Robert A. Heinlein, JOB: A Comedy of Justice

2 comments:

  1. This is a little something I came up with as a Xtian, and I'm still pretty proud of it... Just TRY to pick THIS apart!

    The Science Fictional Explanation of the Trinity

    Of all Christian doctrines, the holy trinity is the most difficult to grasp, or explain. When Jesus was praying in the Garden of Gethsemane, was he just talking to himself?

    However taking a cue from Science Fiction, we see that the concept is very easily explained.

    1) Can God Time Travel?
    Of course he can; God can do anything.
    2) Is there a beginning of time, and an end of time?
    Yes … the Bible makes this quite clear. The universe as we know it is a finite thing at least in time.
    3) God is beyond time. He is outside of it, and not subject to it. He can see the whole expanse of creation from beginning to end in a single glance.

    4) So, God creates the Universe, then as we all do, He travels along time as it unfolds, doing his God thing.
    5) So say, at the End of Time, God decides “That was fun … let’s do it again!” and he goes back in time to the very beginning.

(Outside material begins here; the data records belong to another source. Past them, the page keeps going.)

According to G0W0 from r2SCAN, with spin-orbit coupling where it matters, averaged at 300 K, over all directions, Sr3PbSeS3 (space group P4/nmm) has a direction-averaged hole mass from G0W0 of 0.17 m_e.
At the G0W0 from r2SCAN, with spin-orbit coupling where it matters, averaged at 300 K, over all directions level, Y2Zr4O11 (space group Cm) (start: r²SCAN, carriers: holes) shows a direction-averaged hole mass from G0W0 of 2.27 m_e.
In experiments on SiC (α, P63mc), the hole mass is 1 m_e (weighted average). According to G0W0 from r2SCAN, with spin-orbit coupling where it matters, averaged at 300 K, over all directions, orthorhombic silicon carbide (space group Pbca) has a direction-averaged hole mass from G0W0 of 0.82 m_e.
According to G0W0 from r2SCAN, with spin-orbit coupling where it matters, averaged at 300 K, over all directions, HfZrO4 (space group Pmma) (start: r²SCAN, carriers: holes) has a direction-averaged hole mass from G0W0 of 2.04 m_e.
According to G0W0 from r2SCAN, with spin-orbit coupling where it matters, averaged at 300 K, over all directions, Ca2SnTeO7 (space group Imma) (start: r²SCAN, carriers: holes) has a direction-averaged hole mass from G0W0 of 2.06 m_e.
According to G0W0 from r2SCAN, with spin-orbit coupling where it matters, averaged at 300 K, over all directions, cubic In₈As₇P (space group F4̄3m) has a direction-averaged hole mass from G0W0 of 0.44 m_e.
At the G0W0 from r2SCAN, with spin-orbit coupling where it matters, averaged at 300 K, over all directions level, monoclinic HgAg₂GeTe₂S₂ (space group C2) shows a direction-averaged hole mass from G0W0 of 0.53 m_e.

He could travel through the whole thing, as a separate entity, yet he is the same God!
    6) But instead of going back to the beginning of time, he only goes back to say, 0 BC. Gets himself born. Does like that for 30 some years, and the Romans crucify him. Is he God? YES. Is he separate from “God the Father”? YES.
    7) Now do it all again, as the Holy Spirit. Easy! And no contradictions, no paradoxes, no confusion.
    8) Let’s really ramp this up! Say he goes back in time billions of times, each time following one person around during their lifetime. Could He do that? Yes. God isn’t JUST a trinity … God can easily be a personal God for each and every one of us. Ergo, Omnipresence explained.